The dynamics of droplet detachment in reversed electrowetting (REW)

Abstract

Droplet actuation by electrowetting (EW) has drawn significant interest due to the potential applications in micro- and nano-fluidics, and the droplet departure is crucial for separation of the drop phase from the solid surface. However, the operating condition for droplet detachment, induced by the traditional electrowetting is quite strict, making it inconvenient for practical application. Recently, we considered the reversed electrowetting (REW) phenomenon, where a non-conductive droplet, settled on an adhesive surface, is dewetted continuously by applying the potential different between the substrate and surrounding fluid (Wang et al. 2020). Detachment of the oil drop is induced naturally and the detaching process is controllable. We have investigated the physical process of REW in the previous experiments. However, the dynamics of droplet detachment and the underlying mechanism are not well explained by the macroscopic experimental approach.
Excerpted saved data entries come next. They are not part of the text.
Surrogate-model predictions for possibly hypothetical materials.

[an ML model of a dielectric-dependent hybrid with spin–orbit coupling] junction between Ag0.5Na0.5SbO3 and lanthanum scandate, strained to SrTiO3 (001) (remark: this method failed a lab check): conduction band step from Na0.5Ag0.5SbO3 to LaScO3 = 3.95 eV
[an ML model of a dielectric-dependent hybrid with spin–orbit coupling] junction between β-Al0.5In0.25Ga1.25O3 and β-Al1.25In0.25Ga0.5O3, strained to β-Al0.75In0.5Ga0.75O3 (−201) (remark: this method failed a lab check): conduction band step from β-Al0.5In0.25Ga1.25O3 to β-Al1.25In0.25Ga0.5O3 = 0.45 eV
[an ML model of a dielectric-dependent hybrid with spin–orbit coupling] junction between BaTi0.5Sn0.5O3 and KNb0.75Ta0.25O3, strained to K0.5Na0.5NbO3 (001) (remark: this method failed a lab check): conduction band step from BaSn0.5Ti0.5O3 to KTa0.25Nb0.75O3 = -1.88 eV
[an ML model of a dielectric-dependent hybrid with spin–orbit coupling] junction between KSb0.75Ta0.25O3 and lead metastannate, strained to SrTiO3 (001) (remark: this method failed a lab check): conduction band step from KTa0.25Sb0.75O3 to PbSnO3 = 0.89 eV
[an ML model of a dielectric-dependent hybrid with spin–orbit coupling] β-Al0.5In0.25Ga1.25O3/β-Al1.25In0.25Ga0.5O3 on β-AlIn0.25Ga0.75O3(−201) (remark: this method failed a lab check): conduction band step from β-Al0.5In0.25Ga1.25O3 to β-Al1.25In0.25Ga0.5O3 = 0.50 eV
[an ML model of a dielectric-dependent hybrid with spin–orbit coupling] junction between β-In0.25Al0.75GaO3 and β-Ga0.75Al1.25O3, strained to β-In0.25Ga1.75O3 (010) (remark: this method failed a lab check): conduction band step from β-Al0.75In0.25GaO3 to β-Al1.25Ga0.75O3 = 0.70 eV
[an ML model of a dielectric-dependent hybrid with spin–orbit coupling] PbHf0.25Ge0.75O3/KTaO3 on YScO3(001) (remark: this method failed a lab check): conduction band step from PbHf0.25Ge0.75O3 to KTaO3 = -0.06 eV
[an ML model of a dielectric-dependent hybrid with spin–orbit coupling] junction between PbTi0.5Zr0.5O3 and KNb0.25Ta0.75O3, strained to Ba0.5Pb0.5HfO3 (001) (remark: this method failed a lab check): conduction band step from PbZr0.5Ti0.5O3 to KTa0.75Nb0.25O3 = -0.63 eV
[an ML model of a dielectric-dependent hybrid with spin–orbit coupling] junction between Bi0.5La0.5ScO3 and calcium hafnate, strained to GdScO3 (001) (remark: this method failed a lab check): conduction band step from La0.5Bi0.5ScO3 to CaHfO3 = 1.68 eV
[an ML model of a dielectric-dependent hybrid with spin–orbit coupling] junction between β-Al0.5In0.25Ga1.25O3 and β-AlGaO3, strained to β-Al0.25In0.25Ga1.5O3 (−201) (remark: this method failed a lab check): conduction band step from β-Al0.5In0.25Ga1.25O3 to β-AlGaO3 = 0.49 eV
[an ML model of a dielectric-dependent hybrid with spin–orbit coupling] AcYO3/LaAl0.25Sc0.75O3 on BaTiO3(001) (remark: this method failed a lab check): conduction band step from AcYO3 to LaAl0.25Sc0.75O3 = -0.37 eV
[an ML model of a dielectric-dependent hybrid with spin–orbit coupling] CaTiO3/BaTiO3 on LaGaO3(001) (remark: this method failed a lab check): conduction band step from CaTiO3 to BaTiO3 = -0.37 eV
[an ML model of a dielectric-dependent hybrid with spin–orbit coupling] junction between Ca0.5Ba0.5TiO3 and Ca0.5Pb0.5Sn0.75Ge0.25O3, strained to Ba0.5Sr0.5Zr0.75Hf0.25O3 (001) (remark: this method failed a lab check): conduction band step from Ba0.5Ca0.5TiO3 to Ca0.5Pb0.5Sn0.75Ge0.25O3 = -0.08 eV
[an ML model of a dielectric-dependent hybrid with spin–orbit coupling] Ba0.5Sr0.5HfO3/SrSn0.25Ti0.75O3 on PbHf0.75Ti0.25O3(001) (remark: this method failed a lab check): conduction band step from Ba0.5Sr0.5HfO3 to SrSn0.25Ti0.75O3 = -1.89 eV
[an ML model of a dielectric-dependent hybrid with spin–orbit coupling] junction between calcium stannate and lanthanum indate, strained to LaInO3 (001) (remark: this method failed a lab check): conduction band step from CaSnO3 to LaInO3 = 1.31 eV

For complementation, we build a numerical scheme in this study and examine the transient dynamics of droplet motion in the REW. The interface of the liquid-liquid system is captured by a phase-field method, and a correlation for the dynamic contact angle is incorporated in the numerical model. The simulated results are validated with the experimental cases. The process of droplet detachment and the critical condition are investigated by analyzing the energy transition during the droplet motion.